Property owners, tenants,and management companies are responsible to keep their properties in a reasonably safe condition. This includes municipalities, but there is a special condition for filing a Notice of Claim when a municipality is involved.

When a person is injured by a slip-and-fall due to negligently removed ice and snow, a trip-and-fall due to a cracked sidewalk or pot-holed parking lot, or any other cause that is associated with a premises of any kind, the injured person has the right to seek compensation for their damages from any and all of the people responsible for keeping that premises in a reasonably safe condition.

In order to prove a negligence case based upon a fall at a premises, the injured person must be able to show first that a dangerous and/or defective condition caused the fall, and then that the owner and/or others responsible for the premises knew of the defect and yet failed to timely and properly remedy it.

What Qualifies as a”Dangerous and Defective Condition?”

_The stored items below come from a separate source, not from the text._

Relaxed structures: LiHg

One point defect at a time was put into LiHg: Li vacancy; Hg vacancy; H interstitial. The perfect cell has 32 atoms. Its lattice was held, and the atoms relaxed.

LiHg (Pm-3m), relaxed in r2SCAN (VASP):
{"group": "Pm-3m", "cell": {"a": 3.285}, "sites": [["Hg", "1a", 0, 0, 0], ["Li", "1b", 0.5, 0.5, 0.5]]}

A neutral Li vacancy in LiHg (Pm-3m), 32-atom cell, relaxed in r2SCAN (VASP):
{"group": "Fm-3m", "cell": {"a": 13.139}, "sites": [["Hg", "32f", 0.1217, 0.1217, 0.3783], ["Hg", "32f", 0.1246, 0.1246, 0.1246], ["Li", "4a", 0, 0, 0], ["Li", "8c", 0.25, 0.25, 0.25], ["Li", "24d", 0, 0.25, 0.25], ["Li", "24e", 0, 0, 0.2498]]}

A neutral Li vacancy in LiHg (Pm-3m), 32-atom cell, relaxed in PBE (VASP):
{"group": "Fm-3m", "cell": {"a": 13.337}, "sites": [["Hg", "32f", 0.1221, 0.1221, 0.3779], ["Hg", "32f", 0.1247, 0.1247, 0.1247], ["Li", "4a", 0, 0, 0], ["Li", "8c", 0.25, 0.25, 0.25], ["Li", "24d", 0, 0.25, 0.25], ["Li", "24e", 0, 0, 0.2498]]}

A neutral Hg vacancy in LiHg (Pm-3m), 32-atom cell, relaxed in r2SCAN (VASP):
{"group": "Fm-3m", "cell": {"a": 13.139}, "sites": [["Hg", "4b", 0, 0, 0.5], ["Hg", "8c", 0.25, 0.25, 0.25], ["Hg", "24d", 0, 0.25, 0.25], ["Hg", "24e", 0, 0, 0.255], ["Li", "32f", 0.1236, 0.1236, 0.1236], ["Li", "32f", 0.1269, 0.1269, 0.3731]]}

A neutral Hg vacancy in LiHg (Pm-3m), 32-atom cell, relaxed in PBE (VASP):
{"group": "Fm-3m", "cell": {"a": 13.337}, "sites": [["Hg", "4b", 0, 0, 0.5], ["Hg", "8c", 0.25, 0.25, 0.25], ["Hg", "24d", 0, 0.25, 0.25], ["Hg", "24e", 0, 0, 0.2532], ["Li", "32f", 0.1228, 0.1228, 0.1228], ["Li", "32f", 0.1265, 0.1265, 0.3735]]}

A neutral H interstitial in LiHg (Pm-3m), 32-atom cell, relaxed in r2SCAN (VASP):
{"group": "Fmm2", "cell": {"a": 13.139, "b": 13.139, "c": 13.139}, "sites": [["H", "4a", 0, 0, 0.627], ["Hg", "8c", 0, 0.122, 0.1273], ["Hg", "8c", 0, 0.1254, 0.8755], ["Hg", "8c", 0, 0.1255, 0.3781], ["Hg", "8c", 0, 0.1486, 0.6268], ["Hg", "16e", 0.249, 0.1251, 0.6268], ["Hg", "16e", 0.25, 0.121, 0.377], ["Li", "8d", 0.1182, 0, 0.7443], ["Li", "8d", 0.1185, 0, 0.5084], ["Li", "8d", 0.1234, 0, 0.0019], ["Li", "8d", 0.1246, 0, 0.2511], ["Li", "16e", 0.1282, 0.2473, 0.9995], ["Li", "16e", 0.1283, 0.2482, 0.2551]]}

A neutral H interstitial in LiHg (Pm-3m), 32-atom cell, relaxed in PBE (VASP):
{"group": "Fmm2", "cell": {"a": 13.337, "b": 13.337, "c": 13.337}, "sites": [["H", "4a", 0, 0, 0.6286], ["Hg", "8c", 0, 0.1219, 0.1269], ["Hg", "8c", 0, 0.1252, 0.3781], ["Hg", "8c", 0, 0.1254, 0.8758], ["Hg", "8c", 0, 0.1482, 0.6266], ["Hg", "16e", 0.2488, 0.1253, 0.6269], ["Hg", "16e", 0.2499, 0.1214, 0.8768], ["Li", "8d", 0.1179, 0, 0.7449], ["Li", "8d", 0.1184, 0, 0.5086], ["Li", "8d", 0.1245, 0, 0.0024], ["Li", "8d", 0.1245, 0, 0.2513], ["Li", "16e", 0.1277, 0.2479, 0.2547], ["Li", "16e", 0.1279, 0.248, 0.9991]]}

Relaxed structures: In0.625Al0.375P/In0.375Ga0.625As0.9375P0.0625 on In0.375Ga0.625As(001)

Each layer is strained to the substrate's lattice, and an alloy is one quasirandom cell.

A superlattice of the two layers (Al7As23Ga15In26P25), relaxed in r2SCAN:
96
Lattice="8.2222 0 0 0 8.2222 0 0 0 34.2366" pbc="T T T"
In 0.01 4.119 0.698
Al 4.103 4.117 0.679
In 0.011 8.208 0.656
In 4.105 8.209 0.69
P 6.051 4.117 2.026
P 2.174 4.117 2.063
P 6.178 8.214 2.136
P 2.049 8.214 2.17
In 2.097 2.087 3.603
In 6.131 2.088 3.553
In 2.097 6.133 3.616
In 6.13 6.131 3.565
P 8.2 2.169 5.01
P 8.2 6.053 5.019
P 4.14 2.054 5.129
P 4.14 6.167 5.138
Al 4.149 0.001 6.381
In 8.172 0.002 6.369
Al 4.148 4.109 6.371
Al 8.183 4.109 6.36
P 2.053 4.11 7.524
P 2.16 0.001 7.639
P 6.166 4.11 7.709
P 6.048 0.001 7.823
In 2.091 2.093 9.049
Al 6.135 2.088 9.049
In 2.091 6.13 9.048
Al 6.135 6.135 9.049
P 8.119 2.047 10.349
P 8.119 6.178 10.35
P 4.22 2.172 10.461
P 4.22 6.051 10.462
In 4.15 0.002 11.817
Al 4.152 4.111 11.838
In 8.18 4.111 11.814
In 8.178 0.002 11.855
P 2.153 4.109 13.138
P 6.065 4.11 13.232
P 2.073 0.004 13.267
P 6.143 0.004 13.36
In 2.094 2.101 14.706
In 2.095 6.124 14.695
In 6.128 2.099 14.771
In 6.127 6.126 14.761
P 0.016 6.146 16.145
P 0.016 2.081 16.164
P 4.093 2.158 16.287
P 4.093 6.066 16.271
Ga 4.104 4.119 17.632
In 0.009 8.217 17.604
In 4.098 8.215 17.65
In 0.003 4.123 17.656
As 2.163 4.126 19.12
As 6.054 4.125 19.121
As 2.042 8.207 19.225
As 6.175 8.206 19.205
Ga 2.084 2.087 20.49
Ga 6.129 2.074 20.494
Ga 2.086 6.134 20.552
Ga 6.128 6.145 20.555
As 0 2.146 21.79
As 4.102 2.049 21.895
As 0.001 6.072 21.878
As 4.101 6.181 21.984
In 0.039 0.038 23.33
Ga 4.064 0.049 23.337
Ga 0 4.066 23.275
Ga 4.109 4.074 23.286
As 2.054 4.021 24.642
As 6.167 4.018 24.64
P 2.166 0.102 24.748
As 6.056 0.093 24.75
Ga 2.097 2.049 26.11
Ga 6.135 2.089 26.149
In 2.1 6.18 26.127
In 6.13 6.132 26.168
As 0.013 2.038 27.45
As 4.107 2.16 27.569
As 0.015 6.193 27.649
As 4.101 6.057 27.768
In 4.115 0.049 29.124
In 0.013 4.06 29.099
Ga 4.103 4.057 29.146
In 0 0.062 29.167
As 2.142 4.074 30.611
As 6.086 4.075 30.596
As 2.08 0.02 30.729
As 6.145 0.02 30.735
Ga 2.095 6.125 31.999
Ga 6.131 6.121 32.001
Ga 2.095 2.082 32.054
Ga 6.13 2.088 32.055
As 0.004 2.076 33.346
As 0.005 6.137 33.304
As 4.109 6.067 33.424
As 4.109 2.148 33.465

Relaxed point defects in CuTmO2 (P63/mmc)

Each is one defect in a periodic cell, named by the atoms that it adds and removes. Nearby atoms may have rearranged, and its site needn't be the most stable one. Unless it was free, the lattice is the bulk crystal's, which may come from another functional.

Ca in place of one Tm atom (CaCu18O36Tm17, charge -1), relaxed in r2SCAN:
72
Lattice="10.3248 0 0 5.1624 8.9416 0 0 0 11.3295" pbc="T T T"
Tm 5.163 2.982 0
Tm 8.615 2.964 -0.001
Tm 10.326 5.961 -0.001
O 3.45 1.991 1.04
O 6.876 1.992 1.042
O 5.164 4.959 1.042
O 8.609 4.969 1.012
O 12.042 4.969 1.01
O 10.325 7.944 1.012
O 10.328 2.094 1.054
O 6.977 7.895 1.054
O 13.676 7.894 1.054
Cu 3.453 1.994 2.85
Cu 8.607 4.968 2.822
Cu 12.046 4.968 2.821
Cu 10.326 7.947 2.822
Cu 6.872 1.994 2.852
Cu 10.329 2.06 2.854
Cu 5.163 4.954 2.852
Cu 6.947 7.914 2.855
Cu 13.705 7.911 2.855
O 8.599 4.965 4.64
O 12.05 4.965 4.639
O 10.325 7.952 4.64
O 3.449 1.991 4.665
O 6.875 1.991 4.667
O 10.325 1.989 4.667
O 5.162 4.959 4.667
O 6.885 7.946 4.667
O 13.764 7.945 4.668
Tm 10.326 5.961 5.639
Tm 0 0 5.661
Tm 5.162 2.98 5.688
Tm 8.605 2.984 5.664
Tm 12.046 2.985 5.662
Tm 6.886 5.959 5.665
Tm 13.763 5.958 5.664
Tm 8.608 8.94 5.663
Tm 12.043 8.94 5.665
O 1.724 0.996 6.654
O 5.163 0.988 6.686
O 8.603 0.995 6.656
O 3.437 3.977 6.686
O 6.889 3.976 6.687
O 10.326 3.984 6.661
O 8.614 6.95 6.661
O 12.038 6.95 6.663
O 5.163 6.953 6.656
Cu 1.784 1.03 8.467
Cu 5.163 0.995 8.503
Cu 8.542 1.029 8.469
Cu 3.443 3.973 8.503
Cu 6.883 3.973 8.505
Cu 10.326 3.99 8.475
Cu 5.162 6.882 8.469
Cu 8.618 6.947 8.476
Cu 12.033 6.946 8.477
O 1.815 1.047 10.269
O 5.165 1 10.314
O 8.513 1.048 10.27
O 3.448 3.973 10.314
O 6.881 3.972 10.316
O 10.326 3.985 10.286
O 5.164 6.848 10.271
O 8.614 6.951 10.286
O 12.039 6.95 10.288
Ca 0.001 0.001 11.327
Tm 3.425 0.002 11.327
Tm 6.903 0.001 11.328
Tm 1.715 2.965 11.325
Tm 3.452 5.976 11.328
Tm 6.876 5.976 11.328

Property owners, tenants, managing companies, and maintenance companies are responsible for keeping their property in a reasonably safe condition. The failure to do so may give rise to a dangerous and/or defective condition. Liability in a negligence action based on such a condition depends on whether the condition was neither too small to be considered de minimis but also not too large to be considered open and obvious.

Liability also depends on causation: whether the existence of the condition was a cause of the incident. Although a person may have fallen while walking across a badly cracked sidewalk, for example, if the fall was caused when they tripped over their shoelaces, then the sidewalk, no matter how badly cracked, was not the cause of the fall and there is no case against those responsible for maintaining that sidewalk. The injury must be caused by the defective condition.